No country today is immune from the impacts of climate change.

  • According to our research, climate change could drive 216 million people to migrate within their own countries by 2050, with hotspots of internal migration emerging as soon as 2030, spreading and intensifying thereafter.
  • Climate change could cut crop yields, especially in the world’s most food-insecure regions. At the same time, agriculture, forestry, and land use change are responsible for about 25% of greenhouse gas emissions. The agriculture sector is core to addressing the climate challenge.

Reducing emissions and boosting resilience is possible, but requires major social, economic and technological changes.

Priorities for climate action also differ significantly across countries and across sectors.

The urgency and scale of the challenge requires countries to learn quickly from each other, adapt to their own special circumstances, and be bold in implementing policies that bend the emissions curve and improve livelihoods.

  • The challenge for developing countries is they no longer have an opportunity to develop first in a high carbon-intensive way and then clean up and decarbonize later.
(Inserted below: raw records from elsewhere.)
Cubic Rb2LiHoF6 from first principles

This crystal was modelled from Rb2NaHoF6 (I4/m) by replacing Na by Li.

Method
We optimised the atoms and lattice with plane-wave PBEsol in VASP, keeping the symmetry. We then ran the hybrid HSE06 (VASP) on the result. For comparison we relaxed it with the machine-learned potential SevenNet-l3i5.

Computing times, on virtual CPUs of a shared Intel Xeon server
Method | k-points | One run
PBEsol (VASP) | 5×5×5 | 2.9 min on 16 CPUs
r2SCAN+SOC (VASP) | 5×5×5 | 54 min on 12 CPUs
CAM-B3LYP (VASP) | 3×3×3 | 7.9 min on 12 CPUs
HSE06 (VASP) | 3×3×3 | 8 min on 12 CPUs
SevenNet-l3i5 | n/a | under 1 s on 1 CPU
One run is the wall time to compute the 10-atom cell from scratch, at fixed geometry with those k-points, plus any analysis of its bands, orbitals and charges, which differs between methods.

PBEsol: Without U the 4f levels lie too near the Fermi level. HSE06: An open 4f shell can settle in one of several states. The spins were started parallel, and another order may lie lower.

Structure
The crystal is cubic (Fm-3m). Its primitive cell in POSCAR format:
Rb2LiHoF6
1.0
-3.0081 3.0081 4.2542
3.0081 -3.0081 4.2542
3.0081 3.0081 -4.2542
F Li Rb Ho
6 1 2 1
Direct
0.2459 0.2459 0
0.7541 0.7541 0
0.2458 0.2459 0.4918
0.7542 0.7541 0.5082
0.2459 0.7542 0.0001
0.7541 0.2458 0.9999
0 0 0
0.75 0.25 0.5
0.25 0.75 0.5
0.5 0.5 0

Properties
Property | Method and value
Band gap (eV) | PBEsol gives 0.90, HSE06 gives 7.86
Formation energy (eV/atom) | PBEsol gives −3.302, SevenNet-l3i5 gives −3.401
Spin moment per atom (μB) | PBEsol gives 0.40, HSE06 gives 0.40
Volume per atom (Å³) | PBEsol gives 15.40, SevenNet-l3i5 gives 16.36

In PBEsol the valence edge is mainly Ho f; the conduction edge is mainly Ho f. CAM-B3LYP typically makes a semiconductor's gap 2.5 eV too wide. The hybrid CAM-B3LYP in the program VASP disagrees on the band gap, giving 11.25 eV. The Bethe-Salpeter method HSE06+BSE in the program VASP has no result, as its attraction between an electron and a hole came out nearly as large as the gap, or larger.

Stability
At 0 K, SevenNet-l3i5 finds no imaginary vibration in a supercell of 80 atoms.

They need support today to make investments now to slow a changing climate and enable billions to live safer, more prosperous, inclusive and sustainable lives.
  • If they are well designed and implemented, the policies countries put in place for low-carbon, resilient growth could also help them address poverty and inequality.

The Bank Group has a clear role to play in supporting our client countries so that they are prepared for the low-carbon, resilient transition, enabling them to build climate-smart economies that are green, resilient and inclusive.